Tuesday, October 7, 2008

Obama vs. McCain: (not just) tonight's debate

In sum, I thought both men acquitted themselves well, and unfortunately right now with Obama leading in the polls McCain needed more dings on Obama than he got. So Obama is starting to look like he's trying to sit on his lead and run the clock out, we'll see if he succeeds.

Apart from the debate, I wanted to discuss some historical parallels from my own lifetime that I see in Senators McCain and Obama.

For all my vehement criticism of him and his questionable associations, I think Senator Obama is an honorable man, as is Senator McCain. My issue with him is that he's far more comfortable with the far left than people realize, much further left in his own way than President Bush, for example, is a creature of the far right.

Which leads me to my next thought, that Bush is the Nixon figure hanging over this election much in the way that Nixon, though not on the ballot, hung over the 1976 Presidential race between Ford and Carter. Carter was able to make the 1976 election a referendum on Nixon and thus was able to narrowly defeat the incumbent President Ford. Obama is trying to do the same thing by tying McCain to the discredited President Bush, and so far it looks like he's succeeding.

With either man we are going to get a repudiation of Bush -- the only question is how decisive a repudiation, and what form it will take. McCain decisively repudiates Bush on torture, for example, which is one of the many reasons I admire him. And he proposes, and I believe him because of his long record as a deficit hawk, that he will be tough as nails on needless new spending, which is critically necessary after the drunken spending spree both Republicans and Democrats in Congress have been on these last 8 years, all of them overseen by President Bush with nary a veto.

Obama, on the other hand, promises to change everything -- except to rein in the profligate government spending. His only quibble with government spending is that we have not spent enough. On health care, more government spending. On the environment, more government spending. On a whole host of issues, the problem for Obama is framed as being the rich and/or the war in Iraq. The Obama solution: withdraw from Iraq post-haste, and tax the rich, and the combination of the two will pay for all his wonderful new government programs, which he says will benefit 95% of America.

So who's Ford in this parallel, and who is Carter? As if you didn't guess already, I think McCain stands in as Ford, and Obama as Carter. And that's where the problem lies... both Ford and Carter were repudiations of the much-despised Nixon, but Ford was a moderate repudiation while Carter was an ultra-liberal one. Personally, I much prefer the Ford model -- an honorable, moderate Republican battling the excesses of a profoundly liberal Democratic majority in both the Senate and the House.

Was Carter more effective, for having inherited such a Democratic Congress after having defeated Ford? No, he was not. As I predict will be the case with Obama, Carter was rolled by the Democrats in Congress, and was increasingly regarded in his own party as weak and ineffectual. This judgement was mirrored abroad by our old enemies in the Soviet Union, and our then-new enemies the Ayatollahs taking over Iran while Carter watched, helplessly.

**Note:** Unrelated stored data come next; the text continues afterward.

compound & symmetry & system & theory & remark & result & lab value \\
\hline
C15 TaCo2 & Fd-3m & - & r2SCAN & - & cell parameter a 6.756 Å & a = 6.765 Å (MgCu2 type) \\
Cr5Fe3 & Cmmm & (010) surface, 3.9 Å film & LDA & - & net magnetization 0.98 Bohr magnetons per atom & - \\
Al4 Au1 Sc5 & P4/mmm & neutral point defect V$_{Sc}$ (site 2 of 3), 40-atom cell & r2SCAN & - & average nearest-neighbor outward relaxation at the defect site -0.314 Å; largest atomic shift in the host crystal 0.325 Å & - \\
C5 Nb1 Si4 & I$\bar{4}$m2 & neutral point defect C$_{Si}$ (site 2 of 2), 50-atom cell, from the pure elements & r2SCAN & - & formation energy 3.41 eV & - \\
Ir1 Ru1 & I4$_{1}$/amd & point defect Au$_{Ir}$, 1 in 16 & r2SCAN & - & electronic density of states near the Fermi level (within about 0.4 eV) 0.959 states/eV per atom & - \\
SrIrO4 & C2/c & - & MACE-MPA-0 (machine-learned potential) & - & average volume per atom 15.4 Å³/atom & - \\
GaAl6As7 & I-4m2 & neutral As vacancy (site 2 of 4), 28-atom cell, from the pure elements & HSE06 & doubtful: it includes the strain energy of another functional's geometry & formation energy 4.23 eV & - \\
Ir1 La2 O6 Zn1(010) surface & P2$_{1}$/c & 5.7 Å film & r2SCAN+D3(BJ) & - & surface energy σ 1.59 J m-2 & - \\
La6 P5 S1(010) surface & C2/m & 12.6 Å film & r2SCAN & - & electronic density of states near the Fermi level (within about 0.2 eV) 0.278 states/eV per atom & - \\
double perovskite Sr$_{2}$YTaO$_{6}$ & - & - & HISS+SOC & - & calculated E$_{g}$^dir 6.347 eV & optical gap 4.7 eV (at room temperature, from the onset of optical absorption) \\
B1 Hf2 N1 & Cmcm & neutral point defect V$_{Hf}$ (5-fold site), 32-atom cell & PBEsol & - & electronic density of states near the Fermi level (within about 0.4 eV) 0.264 states/eV per atom & - \\
ikunolite (Bi$_{4}$S$_{3}$) & - & neutral point defect V$_{Bi}$ (6-fold site), 28-atom cell & r2SCAN+D3(BJ)-ATM & - & electronic density of states near the Fermi level (within about 0.4 eV) 0.262 states/eV per atom & - \\
C4 Mo2 Ti1 Zr1(010) surface & C2/m & 7.7 Å film & LDA & - & E$_{vac}$ − E$_{F}$ 4.13 eV & - \\
Nb1 Pt2 Si2 Ta1 & Pmn2$_{1}$ & - & PBEsol & - & electronic density of states near the Fermi level (within about 0.4 eV) 0.548 states/eV per atom; excess enthalpy over a mechanical mixture of Pnma NbPtSi and Pnma TaPtSi -2.001 meV/atom & - \\
Pt1 S1 Se1 & C2/m & two-dimensional crystal, 3 layers & r2SCAN & - & VBM depth below vacuum 5.55 eV & - \\
Hf3 N8 Ta1 Zr4 & P3m1 & - & r2SCAN & - & electronic density of states near the Fermi level (within about 0.4 eV) 0.263 states/eV per atom & - \\
Cu1 Hf1 Mo1 Ti1(110) surface & P4mm & 4.6 Å film & r2SCAN & - & surface energy σ 2.03 J m-2 & - \\
Ni1 P2 Zr2(11$\bar{2}$0) surface & P6$_{3}$/mmc & 3.7 Å film & r2SCAN & - & E$_{vac}$ − E$_{F}$ 4.06 eV & - \\
As2 In5 Sb3(010) surface & Imm2 & 11.2 Å film & rMS-RPBEl & - & CBM depth below vacuum 4.11 eV & - \\
RbAgH2Br4 & I222 & Cl substituting for Br, 1 in 16 & r2SCAN & - & cell parameter a 6.351 Å; b-axis length 8.068 Å; lattice parameter c 8.732 Å; average distance from the dopant site to its nearest neighbor 1.369 Å; change in average atomic volume -0.179 % & - \\
Ir8 Y3 Zr1 & Cm & neutral point defect V$_{Ir}$ (site 2 of 4), 36-atom cell & r2SCAN & doubtful: the average over energy may be far from the value at the Fermi level itself, and can even change the other way & electronic density of states near the Fermi level (within about 0.4 eV) 0.697 states/eV per atom & - \\
BeCdZn2S4 & R3m & neutral Cu interstitial, 32-atom cell, from the pure elements & r2SCAN+rVV10 & - & formation energy 2.78 eV & - \\
A15 Nb3Al & Pm-3n & Co substituting for Nb, 1 in 24 & HISS & - & electronic density of states near the Fermi level (within about 0.4 eV) 0.756 states/eV per atom & - \\
N1 Zr2 & P$\bar{3}$m1 & - & r2SCAN & - & cell parameter a 3.288 Å; lattice parameter c 5.259 Å & - \\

Folks thought that things couldn't get worse in 1976, and that Carter would turn things around, would "save" America. I see a similar sentiment now, that things can't get any worse, and that only Obama can save America now.

I fear Obama will make things much worse, that he will follow the Carter model of being rolled by aggressive Democrats in Congress, and emboldened adversaries such as Putin in Russia, Chavez in Venezuela, and the decaying, corrupt Ayatollah's regime in Iran. Also, as was the case with Vietnam, where the Democrats cut off all military aid to South Vietnam and let it collapse, I fear the Democrats under Obama will gladly cut off all aid to the nascent democratic government in Iraq, regardless of the disastrous consequences for ordinary Iraqis or for American prestige.

Even if McCain is not the Reagan figure so many Republicans still hunger for (maybe Palin is? we'll see!), I think the American people would be better served in the next four years by a moderate, effective President McCain facing down a Democratic Congress than by an ultra-liberal and ineffectual President Obama being dominated by that very same Congress.